You might well be asking, since we had Meistersingers last night – what on earth are Minnesingers? Well, Minnesingers actually came first and were high-born courtly troubadours. They were often itinerant Knights who composed both words and music and performed for courtly gatherings. Meistersingers on the other hand were their bourgeois heirs – mostly from the artisan and trading classes, they belonged to Guilds and often trained Church musicians. Both Meistersingers and Minnesingers held competitions – hence the singing competitions in each opera – but while the Minnesingers tended to be free-spirited noblemen, lyric poets and composers, the Meistersingers were guild members, obliged to follow very strict rules of composition and subject matter.

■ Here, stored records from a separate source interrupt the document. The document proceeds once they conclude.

Simulation summary

Task: estimate the PBEsol result for the band of the bend of OH bonded to two Hf (the higher in wavenumber of 2 such; one mode per cell) at the reacting site after the step O-H* + SiMe3Cl → O-SiMe3* + HCl on hydroxylated m-HfO₂(1̄11) with 2.3 terminal and 2.3 bridging OH groups per nm² (cell area 1.3 nm²) (remark: not checked against measurements; the product may have lower forms; rough, from few k-points).
Answer: I_IR per cell (in-plane, x + y) 120 km/mol

Task: estimate the HSE06-D3(BJ)//r2SCAN+rVV10 result for the reaction O-H* + Hf(NMe2)4 → O-Hf(NMe2)3* + HNMe2 (Hf(NMe2)4 = tetrakis(dimethylamido)hafnium) at a full inhibitor layer of acetic acid (bound by AcOH + OH* → C2H3O2* + H2O; 4.1 per nm²), less one molecule per cell, on amorphous MoO₃ with 4.1 × 10¹⁴ OH/cm² (model of Mo native oxide) (1.46 nm² supercell) (remark: not checked against measurements; a structure isn't fully relaxed; from a constrained structure, not a true saddle; its electronic state is in doubt; one patch of a glass that a learned potential made; the reference layer relaxed to a lower form; the true top may be higher).
Answer: transition-state energy relative to the separated reactants -1.70 eV and reaction barrier from the adsorbed state 0.16 eV

Task: estimate the DD-PBE0 on r2SCAN geometries result for an extra molybdenum atom in porous organosilicate glass (SiCOH) with a 2:3 methyl-to-Si ratio (charge state 0, averaged over cells) (remark: not checked against measurements; the glass is a bond-switching model; a saddle is unconfirmed).
Answer: migration barrier over 10 Å from the lowest-energy site 2.54 eV

Q: What does ωB97M-V//ωB97X-D3(BJ) give for the gas-phase dissociative electron attachment e⁻ + Zr(NH2)(NMe2)2 → Zr(NMe2)2⁻ + NH2 (remark: not checked against measurements)?
A: The thermochemical threshold at 0 K is 4.08 eV.

Task: estimate the ωB97M-V//ωB97X-D3(BJ) result for the gas-phase dissociative ionization e⁻ + GeCl3(NHMe) → GeCl3⁺ + NHMe + 2 e⁻ (remark: not checked against measurements).
Answer: thermochemical threshold at 0 K 11.77 eV

Q: What does r2SCAN+rVV10 give for O-covered W(110) at a coverage of 10.6 O atoms/nm², starting from the clean surface (0.85 nm² surface cell)?
A: The no. of broken back bonds (whole cell) is 0.0.

Task: estimate the LAK on r2SCAN geometries result for an O atom (bonded to 3 In and 1 Ga; 2.62 Å from the defect) at an O vacancy (charge 0; the missing O was bonded to 2 In and 1 Zn; nearest metals Zn at 1.7 Å, In at 1.8 Å, In at 2.2 Å, Zn at 2.7 Å and Zn at 3.1 Å) in amorphous InGaZnO4 (remark: such values missed their lab check; a learned potential made the glass).
Answer: C_Q (e²qQ/h) of ¹⁷O -1.40 MHz

Q: What does dielectric-dependent range-separated hybrid r2SCAN give for Ge_N in free-standing monolayer h-BN (remark: such values missed their lab check)?
A: The (+/0) defect level above the top of the valence band is 1.82 eV, the vacuum-aligned ε(+1/0) is -6.03 eV, the (0/-) defect level above the top of the valence band is 4.49 eV and the vacuum-aligned ε(0/-1) is -3.35 eV.

Q: What does RPBE//r2SCAN+rVV10 give for the reaction Ru(EtCp)(dmpd) → Ru(dmpd)* + EtCp* (Ru(EtCp)(dmpd) = (2,4-dimethylpentadienyl)(ethylcyclopentadienyl)ruthenium) on bare Cu(111) surface (0.88 nm² supercell) (remark: r2SCAN+rVV10 missed its lab check on barriers; crowded by its periodic images; the saddle covers only part of the step)?
A: The reaction barrier from the adsorbed state is 2.41 eV and the transition-state energy relative to the separated reactants is 2.93 eV.

Task: estimate the HSE06 result for Ga and Lu co-doped wurtzite AlN (8.33% and 8.33% of cation sites, respectively) (cell and ions relaxed to zero stress, one Al₄₀Ga₄Lu₄N₄₈ SQS cell, single ferroelectric domain) (remark: not checked against measurements).
Answer: stiffness matrix element C11 361 GPa, stiffness matrix element C12 140 GPa, stiffness matrix element C13 115 GPa, stiffness matrix element C33 335 GPa and stiffness matrix element C44 107 GPa

Q: What does transition-state theory on optB88-vdW//r2SCAN+rVV10 give for the reaction O-H* + MoCl5 → O-MoCl4* + HCl at a full inhibitor layer of 1-octanethiol (bound by OctSH + OH* → C8H17S* + H2O; 4.5 per nm²) on amorphous Al2O3 with 7.2 OH per nm² (1.11 nm² cell, gas at 10 Pa) (remark: not checked against measurements; a higher saddle may lie on the way; from a constrained structure, not a true saddle; one patch of a glass that a learned potential made; the separated products may be too high; the slab has a lower form; with estimated vibrations)?
A: The base-10 logarithm of the per-site net rate in s⁻¹ at 250 °C, assuming no competing reactions is -22.0, the base-10 logarithm of the per-site net rate in s⁻¹ at 400 °C, assuming no competing reactions is -17.6 and the base-10 logarithm of the per-site net rate in s⁻¹ at 550 °C, assuming no competing reactions is -14.8.

Q: What does PBEsol on r2SCAN geometries give for interstitial K in amorphous Ta₂O₅ (charge state +1, averaged over cells) (remark: not checked against measurements; a learned potential made the glass; a lower path may be missing)?
A: The migration barrier over 10 Å from the lowest-energy site is 2.43 eV.

Task: estimate the r²SCAN result for Cr_Pt at the (111) intrinsic stacking fault in platinum in Fm3̄m.
Answer: local magnetic moment on Cr in the site adjacent to the fault plane 3.03 μB and local magnetic moment on Cr in the bulk-like region away from the fault 2.95 μB

Q: What does rev-vdW-DF2//r2SCAN+rVV10 give for the reaction PH2C(CH3)3(g) → PHC(CH3)3* + H* (dissociative adsorption) at two bonded surface atoms (bare Ge and bare Ge) on otherwise H-covered Ge(110) (1.36 nm² cell) (remark: not checked against measurements)?
A: The adsorption energy before reaction, E(adsorbed) − E(separated) is -1.12 eV and the ΔE_rxn from the separated reactants to the product is -1.04 eV.

Task: estimate the RPBE//rev-vdW-DF2 result for the elementary step CHCHCH* → C₂H₂* + CH* on θ-CuAl₂(001) with Al termination (remark: a much lower path may exist).
Answer: forward activation barrier from the adsorbed reactant 1.75 eV

Q: What does rev-vdW-DF2 give for Ir(211) with adsorbed SiH₂F (remark: a pose with a barely broken bond is lower; some starts fell apart, so it may be short-lived)?
A: The smallest bond length between Si of the adsorbate and Ir of the surface is 2.34 angstrom, the F–Si bond length in the adsorbate is 1.69 angstrom and the max. Si-H bond length (adsorbate) is 1.50 angstrom.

So – Tannhäuser is a prominent Minnesinger in Wartburg. When he has a falling out with his colleagues, he takes off for the nearby Venusberg – a mountain suspected of containing Venus’ magical hidden grotto. As the opera begins, Tannhäuser is indeed in the thrall of Venus – a willing prisoner in her underworld paradise. A wild Bacchanal is in progress, and we (along with Tannhäuser, of course) are invited to participate. It seems that Tannhäuser has been enjoying the pleasures of the Grotto for more than an entire year now and is finally sated. He considers a break for freedom. Venus deploys her more than considerable charms to entice him to stay, but he is resolute. Upon uttering the phrase “My salvation rests in Mary…” Venus and her Grotto disappear.

Our hero now finds himself on the road back to Wartburg as Pilgrims pass reminding him of God’s love in their chant. A hunting party of Minnesingers approaches and recognizes him – welcoming him back into the fold. He is reluctant to do so, but is reminded by the long suffering Wolfram that his singing won him the heart of Elisabeth, the Landgrave’s niece, who still waits for his return.

After a joyous reunion with Elisabeth, a song contest on the theme of Love begins. Wolfram leads off with a solemn tribute to ideal love. Tannhäuser follows him but disgraces himself by singing of worldly pleasures and Venus. As punishment, he is sentenced to go to Rome as a poor pilgrim and beg the Pope for forgiveness. In a famously ungenerous judgment, the Pope declares he could no more be forgiven than the Pope’s own staff could bear blossoms and leaves again. Returning home without hope, Tannhäuser wishes only to find Venus. To see why the Pope’s staff indeed blossoms again, enjoy the final scenes of this mythological, Romantic opera.